Across the entries below, how many lines have the word "dissociative" in them? Respond with only the number.

### Data records

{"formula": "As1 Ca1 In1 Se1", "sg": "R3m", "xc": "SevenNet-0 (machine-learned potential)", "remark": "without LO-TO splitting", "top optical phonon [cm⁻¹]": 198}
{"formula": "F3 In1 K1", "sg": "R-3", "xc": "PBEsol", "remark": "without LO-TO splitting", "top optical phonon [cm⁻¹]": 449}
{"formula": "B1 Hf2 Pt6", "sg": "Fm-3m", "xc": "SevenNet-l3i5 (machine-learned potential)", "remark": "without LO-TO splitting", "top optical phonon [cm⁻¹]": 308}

######
### Data records

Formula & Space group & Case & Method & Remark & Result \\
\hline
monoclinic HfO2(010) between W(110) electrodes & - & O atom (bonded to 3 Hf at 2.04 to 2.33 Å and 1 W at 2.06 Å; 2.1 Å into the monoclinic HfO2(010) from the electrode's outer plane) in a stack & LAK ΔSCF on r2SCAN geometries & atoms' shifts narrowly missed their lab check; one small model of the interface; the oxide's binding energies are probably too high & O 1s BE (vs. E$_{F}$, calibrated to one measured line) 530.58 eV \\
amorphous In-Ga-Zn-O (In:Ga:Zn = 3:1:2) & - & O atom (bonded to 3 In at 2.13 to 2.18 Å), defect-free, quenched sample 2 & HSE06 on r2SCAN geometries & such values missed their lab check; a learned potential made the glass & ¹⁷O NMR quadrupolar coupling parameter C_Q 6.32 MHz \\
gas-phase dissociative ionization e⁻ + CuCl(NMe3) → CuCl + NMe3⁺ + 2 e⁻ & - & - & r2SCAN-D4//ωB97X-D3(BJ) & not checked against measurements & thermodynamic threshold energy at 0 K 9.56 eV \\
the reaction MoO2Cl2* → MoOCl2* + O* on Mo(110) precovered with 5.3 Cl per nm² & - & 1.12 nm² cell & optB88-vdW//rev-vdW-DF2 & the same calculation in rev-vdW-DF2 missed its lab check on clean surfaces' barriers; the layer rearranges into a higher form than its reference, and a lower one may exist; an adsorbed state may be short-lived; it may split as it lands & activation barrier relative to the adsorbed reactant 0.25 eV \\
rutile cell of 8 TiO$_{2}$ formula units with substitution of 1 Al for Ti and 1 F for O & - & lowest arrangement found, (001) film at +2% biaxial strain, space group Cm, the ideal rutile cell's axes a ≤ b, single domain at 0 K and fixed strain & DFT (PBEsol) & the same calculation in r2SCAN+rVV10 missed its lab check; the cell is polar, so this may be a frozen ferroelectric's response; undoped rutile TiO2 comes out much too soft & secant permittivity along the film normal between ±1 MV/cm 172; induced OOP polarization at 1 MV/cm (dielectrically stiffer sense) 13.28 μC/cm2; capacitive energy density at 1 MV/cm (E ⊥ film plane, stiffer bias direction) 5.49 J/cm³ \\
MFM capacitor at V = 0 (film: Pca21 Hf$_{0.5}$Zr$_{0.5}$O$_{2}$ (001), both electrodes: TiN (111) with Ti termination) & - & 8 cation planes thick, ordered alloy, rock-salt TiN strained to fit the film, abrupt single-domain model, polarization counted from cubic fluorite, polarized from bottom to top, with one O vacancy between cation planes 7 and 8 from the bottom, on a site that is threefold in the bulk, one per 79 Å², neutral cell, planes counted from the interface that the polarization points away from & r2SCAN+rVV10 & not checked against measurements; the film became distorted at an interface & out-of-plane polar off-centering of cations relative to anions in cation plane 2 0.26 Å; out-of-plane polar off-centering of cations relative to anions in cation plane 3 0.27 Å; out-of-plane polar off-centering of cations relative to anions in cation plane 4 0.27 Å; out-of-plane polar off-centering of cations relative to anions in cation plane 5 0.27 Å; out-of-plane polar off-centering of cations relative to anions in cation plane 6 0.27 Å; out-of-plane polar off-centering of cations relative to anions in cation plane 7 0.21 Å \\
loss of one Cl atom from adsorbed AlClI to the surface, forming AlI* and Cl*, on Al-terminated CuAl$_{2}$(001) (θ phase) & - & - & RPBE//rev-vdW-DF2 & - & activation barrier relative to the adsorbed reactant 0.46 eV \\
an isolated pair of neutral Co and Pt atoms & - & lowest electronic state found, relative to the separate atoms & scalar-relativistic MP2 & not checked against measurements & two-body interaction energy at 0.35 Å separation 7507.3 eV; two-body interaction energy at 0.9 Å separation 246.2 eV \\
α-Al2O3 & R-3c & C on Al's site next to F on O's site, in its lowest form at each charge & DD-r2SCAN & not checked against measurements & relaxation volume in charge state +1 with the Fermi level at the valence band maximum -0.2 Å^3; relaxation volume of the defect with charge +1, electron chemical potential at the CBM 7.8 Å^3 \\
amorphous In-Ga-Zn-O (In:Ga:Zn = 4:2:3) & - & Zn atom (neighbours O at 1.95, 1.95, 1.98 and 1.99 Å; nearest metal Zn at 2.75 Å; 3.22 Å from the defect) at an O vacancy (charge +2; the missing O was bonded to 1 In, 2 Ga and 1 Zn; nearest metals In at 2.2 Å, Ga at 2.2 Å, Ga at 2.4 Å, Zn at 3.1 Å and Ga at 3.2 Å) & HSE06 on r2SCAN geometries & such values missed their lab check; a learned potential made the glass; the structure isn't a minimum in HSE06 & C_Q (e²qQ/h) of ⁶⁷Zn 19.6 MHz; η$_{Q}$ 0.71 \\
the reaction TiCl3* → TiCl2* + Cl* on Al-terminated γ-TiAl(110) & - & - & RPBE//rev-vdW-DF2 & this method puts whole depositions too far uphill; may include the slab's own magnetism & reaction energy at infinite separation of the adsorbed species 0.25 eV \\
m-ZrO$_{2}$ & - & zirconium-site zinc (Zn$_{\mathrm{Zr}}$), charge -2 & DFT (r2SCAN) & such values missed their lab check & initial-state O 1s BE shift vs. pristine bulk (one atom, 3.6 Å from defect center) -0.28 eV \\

######
### Data records

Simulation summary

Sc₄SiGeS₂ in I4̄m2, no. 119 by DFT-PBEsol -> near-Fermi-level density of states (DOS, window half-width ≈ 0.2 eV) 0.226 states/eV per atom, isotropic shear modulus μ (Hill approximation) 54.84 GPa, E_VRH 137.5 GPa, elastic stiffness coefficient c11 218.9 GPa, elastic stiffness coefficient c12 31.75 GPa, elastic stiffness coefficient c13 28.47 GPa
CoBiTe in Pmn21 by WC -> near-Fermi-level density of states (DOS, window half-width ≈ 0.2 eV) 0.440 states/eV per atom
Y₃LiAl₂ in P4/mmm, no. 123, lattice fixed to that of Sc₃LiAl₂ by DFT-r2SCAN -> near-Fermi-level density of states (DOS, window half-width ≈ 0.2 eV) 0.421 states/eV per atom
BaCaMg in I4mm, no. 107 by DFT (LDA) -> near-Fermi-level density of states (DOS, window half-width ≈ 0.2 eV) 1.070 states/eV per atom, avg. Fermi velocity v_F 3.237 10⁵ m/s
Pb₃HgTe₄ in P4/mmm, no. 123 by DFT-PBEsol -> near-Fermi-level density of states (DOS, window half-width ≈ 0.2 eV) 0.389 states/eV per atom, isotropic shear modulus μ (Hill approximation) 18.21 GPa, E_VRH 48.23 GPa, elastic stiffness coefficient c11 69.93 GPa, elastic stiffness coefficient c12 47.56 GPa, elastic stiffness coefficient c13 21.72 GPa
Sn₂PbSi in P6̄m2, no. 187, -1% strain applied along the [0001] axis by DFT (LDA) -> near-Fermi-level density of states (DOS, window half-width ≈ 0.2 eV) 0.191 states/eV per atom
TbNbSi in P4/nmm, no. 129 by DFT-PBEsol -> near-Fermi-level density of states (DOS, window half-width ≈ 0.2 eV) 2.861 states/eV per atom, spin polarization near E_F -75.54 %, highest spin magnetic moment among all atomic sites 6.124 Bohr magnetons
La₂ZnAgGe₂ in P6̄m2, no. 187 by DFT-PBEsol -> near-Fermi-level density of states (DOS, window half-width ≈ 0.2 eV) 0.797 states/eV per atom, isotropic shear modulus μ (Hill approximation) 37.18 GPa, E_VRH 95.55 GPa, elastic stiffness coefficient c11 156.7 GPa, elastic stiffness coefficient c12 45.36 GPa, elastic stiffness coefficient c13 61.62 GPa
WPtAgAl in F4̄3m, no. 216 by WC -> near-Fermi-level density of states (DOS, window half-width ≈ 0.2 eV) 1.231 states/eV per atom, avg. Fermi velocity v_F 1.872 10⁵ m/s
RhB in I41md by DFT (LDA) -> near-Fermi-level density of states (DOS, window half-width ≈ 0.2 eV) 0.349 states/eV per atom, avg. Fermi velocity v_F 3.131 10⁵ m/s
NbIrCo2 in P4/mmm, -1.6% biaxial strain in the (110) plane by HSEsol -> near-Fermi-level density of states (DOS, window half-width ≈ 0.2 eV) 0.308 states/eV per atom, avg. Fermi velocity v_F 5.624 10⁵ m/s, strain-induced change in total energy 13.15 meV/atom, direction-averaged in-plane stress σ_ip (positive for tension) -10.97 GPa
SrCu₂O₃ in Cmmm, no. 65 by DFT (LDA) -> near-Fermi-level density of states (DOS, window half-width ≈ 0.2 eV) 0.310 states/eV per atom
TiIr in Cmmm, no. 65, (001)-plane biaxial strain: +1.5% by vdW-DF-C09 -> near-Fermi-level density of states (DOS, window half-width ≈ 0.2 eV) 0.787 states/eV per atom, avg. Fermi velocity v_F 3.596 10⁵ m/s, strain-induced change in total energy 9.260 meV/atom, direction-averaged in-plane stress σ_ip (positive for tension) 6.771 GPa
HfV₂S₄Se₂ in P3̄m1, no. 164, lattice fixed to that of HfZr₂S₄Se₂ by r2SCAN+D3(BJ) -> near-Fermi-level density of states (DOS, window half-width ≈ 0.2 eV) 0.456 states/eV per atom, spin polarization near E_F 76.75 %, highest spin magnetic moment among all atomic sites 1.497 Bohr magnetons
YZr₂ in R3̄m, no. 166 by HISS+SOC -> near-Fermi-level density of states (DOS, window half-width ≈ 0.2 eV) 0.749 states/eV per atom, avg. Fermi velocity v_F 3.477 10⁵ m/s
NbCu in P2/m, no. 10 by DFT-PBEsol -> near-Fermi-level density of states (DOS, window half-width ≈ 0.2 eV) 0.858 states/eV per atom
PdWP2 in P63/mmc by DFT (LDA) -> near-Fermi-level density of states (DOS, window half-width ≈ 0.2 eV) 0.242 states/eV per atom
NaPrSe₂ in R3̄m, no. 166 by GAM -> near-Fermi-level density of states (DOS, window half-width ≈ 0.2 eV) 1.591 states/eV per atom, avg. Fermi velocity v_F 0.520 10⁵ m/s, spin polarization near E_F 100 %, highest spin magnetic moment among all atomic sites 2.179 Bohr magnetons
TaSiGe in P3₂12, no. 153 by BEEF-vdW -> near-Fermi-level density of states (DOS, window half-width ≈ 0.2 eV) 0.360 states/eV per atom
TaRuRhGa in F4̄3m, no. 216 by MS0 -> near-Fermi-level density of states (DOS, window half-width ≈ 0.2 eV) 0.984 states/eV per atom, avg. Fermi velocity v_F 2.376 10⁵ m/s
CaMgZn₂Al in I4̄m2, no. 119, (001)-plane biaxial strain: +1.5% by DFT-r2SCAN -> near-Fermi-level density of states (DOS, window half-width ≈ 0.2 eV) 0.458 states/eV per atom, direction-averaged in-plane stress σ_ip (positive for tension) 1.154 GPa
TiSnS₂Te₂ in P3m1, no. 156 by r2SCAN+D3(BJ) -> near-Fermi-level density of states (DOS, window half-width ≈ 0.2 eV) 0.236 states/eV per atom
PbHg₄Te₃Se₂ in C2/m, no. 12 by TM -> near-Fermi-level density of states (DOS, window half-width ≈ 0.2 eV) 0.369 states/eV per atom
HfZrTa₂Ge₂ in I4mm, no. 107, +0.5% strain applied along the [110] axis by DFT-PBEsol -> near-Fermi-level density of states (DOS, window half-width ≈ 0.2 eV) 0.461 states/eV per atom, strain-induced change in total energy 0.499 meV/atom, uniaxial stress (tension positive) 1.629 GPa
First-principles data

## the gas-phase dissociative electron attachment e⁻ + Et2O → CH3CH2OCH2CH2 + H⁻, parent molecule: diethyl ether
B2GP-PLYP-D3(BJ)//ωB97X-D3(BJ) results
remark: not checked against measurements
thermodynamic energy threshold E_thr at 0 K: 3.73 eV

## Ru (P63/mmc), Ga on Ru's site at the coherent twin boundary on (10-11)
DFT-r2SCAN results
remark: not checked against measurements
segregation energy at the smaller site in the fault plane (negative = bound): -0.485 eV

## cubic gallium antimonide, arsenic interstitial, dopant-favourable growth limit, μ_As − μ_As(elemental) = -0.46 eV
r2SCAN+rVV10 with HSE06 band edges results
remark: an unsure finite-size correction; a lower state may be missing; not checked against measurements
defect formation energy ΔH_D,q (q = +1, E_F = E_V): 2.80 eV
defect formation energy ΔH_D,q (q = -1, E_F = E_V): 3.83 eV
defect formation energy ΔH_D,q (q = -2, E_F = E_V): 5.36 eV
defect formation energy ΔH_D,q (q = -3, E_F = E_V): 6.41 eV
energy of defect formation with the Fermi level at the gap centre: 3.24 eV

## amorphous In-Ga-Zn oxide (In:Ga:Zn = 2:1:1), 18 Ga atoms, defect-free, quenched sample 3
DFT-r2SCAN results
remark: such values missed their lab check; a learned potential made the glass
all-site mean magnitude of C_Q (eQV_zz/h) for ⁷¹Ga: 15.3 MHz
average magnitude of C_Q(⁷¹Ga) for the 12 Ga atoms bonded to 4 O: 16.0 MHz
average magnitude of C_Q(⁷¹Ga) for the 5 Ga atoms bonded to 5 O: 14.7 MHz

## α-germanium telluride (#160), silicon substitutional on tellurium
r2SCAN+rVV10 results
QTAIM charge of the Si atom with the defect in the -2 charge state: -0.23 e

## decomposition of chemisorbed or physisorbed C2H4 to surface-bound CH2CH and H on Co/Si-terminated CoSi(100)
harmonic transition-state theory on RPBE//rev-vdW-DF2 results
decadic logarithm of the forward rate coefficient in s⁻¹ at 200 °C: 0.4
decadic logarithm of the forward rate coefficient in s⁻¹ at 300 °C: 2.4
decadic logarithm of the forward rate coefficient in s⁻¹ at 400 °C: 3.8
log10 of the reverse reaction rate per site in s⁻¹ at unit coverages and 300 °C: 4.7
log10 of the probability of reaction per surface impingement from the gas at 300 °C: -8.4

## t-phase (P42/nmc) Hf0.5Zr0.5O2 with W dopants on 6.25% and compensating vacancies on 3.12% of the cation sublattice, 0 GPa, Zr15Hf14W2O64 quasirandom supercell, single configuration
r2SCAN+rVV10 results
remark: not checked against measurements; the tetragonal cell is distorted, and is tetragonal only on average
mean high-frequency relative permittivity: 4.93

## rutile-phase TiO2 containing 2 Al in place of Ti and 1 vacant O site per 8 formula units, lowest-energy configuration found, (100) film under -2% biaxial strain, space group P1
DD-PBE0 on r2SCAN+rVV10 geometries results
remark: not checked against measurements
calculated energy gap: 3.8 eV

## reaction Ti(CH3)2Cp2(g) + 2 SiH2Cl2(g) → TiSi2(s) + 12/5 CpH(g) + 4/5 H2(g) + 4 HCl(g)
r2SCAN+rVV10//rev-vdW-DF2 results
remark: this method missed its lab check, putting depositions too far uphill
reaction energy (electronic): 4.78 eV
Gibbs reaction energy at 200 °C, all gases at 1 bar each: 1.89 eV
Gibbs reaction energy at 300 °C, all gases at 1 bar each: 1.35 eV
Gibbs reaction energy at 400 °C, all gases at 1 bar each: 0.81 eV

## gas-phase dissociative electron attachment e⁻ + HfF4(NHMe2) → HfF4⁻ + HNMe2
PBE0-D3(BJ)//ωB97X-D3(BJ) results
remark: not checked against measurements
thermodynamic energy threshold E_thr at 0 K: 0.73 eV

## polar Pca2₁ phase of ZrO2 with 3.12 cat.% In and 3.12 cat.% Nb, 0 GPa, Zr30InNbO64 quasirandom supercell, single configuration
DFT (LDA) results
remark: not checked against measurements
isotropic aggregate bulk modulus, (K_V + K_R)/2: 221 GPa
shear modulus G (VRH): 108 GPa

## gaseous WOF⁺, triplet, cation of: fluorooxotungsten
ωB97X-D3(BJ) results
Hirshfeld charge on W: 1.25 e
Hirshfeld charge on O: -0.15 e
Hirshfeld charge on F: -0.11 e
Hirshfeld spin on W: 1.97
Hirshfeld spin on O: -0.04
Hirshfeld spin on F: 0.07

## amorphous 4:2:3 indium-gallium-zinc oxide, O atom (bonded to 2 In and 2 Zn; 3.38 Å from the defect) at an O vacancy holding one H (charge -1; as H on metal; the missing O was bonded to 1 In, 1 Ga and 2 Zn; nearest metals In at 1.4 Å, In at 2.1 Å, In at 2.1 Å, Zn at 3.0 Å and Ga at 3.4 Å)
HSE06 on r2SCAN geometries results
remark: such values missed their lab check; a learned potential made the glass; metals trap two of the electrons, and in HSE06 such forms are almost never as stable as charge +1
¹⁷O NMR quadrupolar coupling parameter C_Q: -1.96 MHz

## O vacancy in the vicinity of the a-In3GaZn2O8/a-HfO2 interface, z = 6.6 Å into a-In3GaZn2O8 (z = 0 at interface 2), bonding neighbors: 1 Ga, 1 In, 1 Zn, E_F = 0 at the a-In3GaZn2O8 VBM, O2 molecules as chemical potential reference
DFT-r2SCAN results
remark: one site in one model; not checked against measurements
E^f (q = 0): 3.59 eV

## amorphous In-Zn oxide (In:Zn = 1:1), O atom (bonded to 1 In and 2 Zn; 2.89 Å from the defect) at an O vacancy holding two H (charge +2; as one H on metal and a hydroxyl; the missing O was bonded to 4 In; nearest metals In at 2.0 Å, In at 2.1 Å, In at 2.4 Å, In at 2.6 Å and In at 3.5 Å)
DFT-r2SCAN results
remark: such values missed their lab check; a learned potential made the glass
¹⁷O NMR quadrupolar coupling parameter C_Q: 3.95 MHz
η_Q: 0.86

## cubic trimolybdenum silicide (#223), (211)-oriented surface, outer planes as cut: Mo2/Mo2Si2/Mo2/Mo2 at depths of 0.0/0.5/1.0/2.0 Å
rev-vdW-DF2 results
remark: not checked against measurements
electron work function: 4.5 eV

######

▶ _Solved problem_: 3